Over two years, you must prove that you can master the demanding tasks of wine and cheese production. Procuring the ingredients requires considerable skill, with workers being sent out in pairs to the plots in spring and brought back in autumn. (Don’t ask how they survive in the meantime. They’re probably eating up your profit margin.) Good timing is essential, not only to produce and mature the wine and cheese to the best of their quality, but to sell them at the right moment.
What’s more, you need to earn from both wine and cheese equally to claim victory because in the end you’ll compare whichever product has earned you less money, with the loser being forced to toast the winner with every glass of wine they consume for the rest of their lives.

Thinking of two-player games might bring classics like Chess and Go to mind — and if you're a designer, you might decide to put a twist on those classics, which is what Konstantin D at Pathbind Games has done in Pathbind: Setch.
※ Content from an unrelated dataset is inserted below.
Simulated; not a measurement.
{"formula": "La4As2O3S6", "space_group": "Iba2", "property": "electronic permittivity and Born charges", "method": {"name": "HSE06 perturbation theory, with the ions held, on the structure from r²SCAN", "program": "dft", "known_error": "In our tests of HSE06 on 19 crystals without moments, the electronic permittivity was typically 2% from the measured one, and at worst 35% too low."}, "notes": ["Those differ slightly, which adds to the error of any difference between the runs, and can by itself fail a check.", "The indices and the reflectance, at normal incidence, hold well below the gap and above the vibrations, and the polarisability is by Clausius and Mossotti's relation. A single permittivity is a mean over directions, and the single index and the reflectance follow from the mean electronic permittivity. The principal indices are listed lowest first, and the birefringence is their spread.", "Tensors have x along a and y in the plane of a and b, and a Born tensor is that of the atom at its site's listed position, with a row for each direction of the field. An element's sites are numbered in the structure's order.", "The structure's stability wasn't tested in HSE06.", "The remaining notes are on the crystal's structure and ground state.", "The gap in r²SCAN is typically 20 to 30% too narrow, by our tests."], "caution": "Some of these results are doubtful; see the notes after them.", "structure": {"cell": {"a": 12.142, "b": 19.193, "c": 5.887}, "sites": [["La", "8c", 0.101, 0.0745, 0.0004], ["La", "8c", 0.1082, 0.2212, 0.5], ["As", "8c", 0.1259, 0.3939, 0.1117], ["O", "4a", 0, 0, 0.2569], ["O", "8c", 0.0004, 0.1559, 0.7553], ["S", "8c", 0.1325, 0.2784, 0.0021], ["S", "8c", 0.1605, 0.3757, 0.48], ["S", "8c", 0.202, 0.0758, 0.4996]], "relaxed_in": "r²SCAN", "starting_structure": "a calculated one from the Materials Project"}, "values": {"electronic_permittivity": 5.05, "refractive_index": 2.25, "principal_refractive_indices": [2.197, 2.243, 2.297], "birefringence": 0.1, "reflectance_below_the_gap": 0.147, "electronic_polarisability_Å3_per_formula_unit": 47.0, "electronic_permittivity_tensor": [[5.03, 0, 0], [0, 4.83, 0], [0, 0, 5.28]], "born_charges_e": [{"site": "La1", "mean": 4.43, "tensor": [[4.18, 0.05, 0.02], [0.17, 4.77, 0.01], [-0.38, -0.18, 4.35]]}, {"site": "La2", "mean": 3.95, "tensor": [[4.2, 0.46, 0.03], [0.14, 3.66, -0.02], [-0.13, -0.47, 3.99]]}, {"site": "As", "mean": 1.88, "tensor": [[1.86, 0.72, -0.26], [0.73, 1.49, -0.01], [-0.12, 0.12, 2.3]]}, {"site": "O1", "mean": -3.24, "tensor": [[-3.11, 0.04, 0], [0.08, -3.54, 0], [0, 0, -3.06]]}, {"site": "O2", "mean": -2.96, "tensor": [[-2.93, 0.07, 0.43], [0.09, -2.91, -0.01], [0.5, 0.01, -3.06]]}, {"site": "S1", "mean": -1.94, "tensor": [[-1.89, -0.5, -0.06], [-0.14, -1.86, -0.28], [0.04, -0.54, -2.07]]}, {"site": "S2", "mean": -1.75, "tensor": [[-1.63, -0.42, 0.07], [-0.39, -1.45, 0.09], [-0.44, 0.53, -2.18]]}, {"site": "S3", "mean": -1.99, "tensor": [[-2.23, -0.29, -0.4], [-0.74, -1.93, -0.2], [-0.44, -0.09, -1.8]]}]}, "ground_state": {"method": "r²SCAN", "program": "dft", "energy_above_hull_meV_per_atom": 0, "magnetic_order": "none"}, "notes_on_the_results": {"notes": ["The field's k-mesh was a little too coarse. So HSE06's response is corrected by two thirds of the change that r²SCAN shows from that mesh to a converged one, since HSE06's electronic permittivity changed by about that share in our tests. Uncorrected, the mean electronic permittivity is 4.99."]}, "run_times": {"this_property": ["HSE06 single point (30 atoms, 9 k-points): 45 s on 16 vCPUs (Intel Xeon).", "HSE06 DFPT permittivity and Born charges with their ground state (30 atoms, 9 k-points): 30 min on 32 vCPUs (Intel Xeon).", "r²SCAN DFPT permittivity and Born charges with their ground state (30 atoms, 9 k-points): 5.3 min on 16 vCPUs (Intel Xeon).", "r²SCAN DFPT permittivity and Born charges with their ground state (30 atoms, 24 k-points, further k-points of its own for the field's response): 48 s on 16 vCPUs (AMD EPYC).", "Together these used 18 vCPU-hours."]}}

Each player has a set of sixteen cards that match the traditional chess roles — king, queen, rook, etc. — and each card has one or more letters (A-H) and one or more numbers (1-8), with these values somewhat representing the strength of that role. Each player starts with their cards visible in a private camp, with an empty battlefield between the camps. On a turn, you can:
- Move one of your cards into the battlefield (with the exact position not being relevant).
- Retreat a non-pawn card from the battlefield to your camp.
- Attack an enemy card. To do this, you need to have on your cards in the battlefield all of the letters and numbers on the card you want to attack, whether it's on the battlefield or in the opposing camp. If you attack a card, you remove it from play, and if you attack a card in the opposing camp, you must remove one of your attacking cards as well. Think of it as sneaking into enemy lines and sacrificing itself in the action.
In the image above, for example, the white bishop and rook collectively have E-1-2 on them, so they can attack the black pawn on the battlefield and remove it. However, if the opponent also has these values in the same zone — the battlefield, in this case — then you cannot attack that card.
Essentially you start with a comprehensive web of defense in your camp that protects all of your cards, then as you send cards into the battlefield to attack, you weaken that web, making cards both in your camp and on the battlefield vulnerable and open to attack themselves.
As in Chess, you can't fully retreat from the battlefield in order to defend yourself. Once advanced, pawns must stay in the battlefield, although if you sacrifice a pawn on a successful attack in the opponent's camp, you can return a previously removed non-pawn card to your camp. Sound familiar?
In addition to the actions above, you can also Pass for your action, and if both players pass in a row, the game ends in a draw.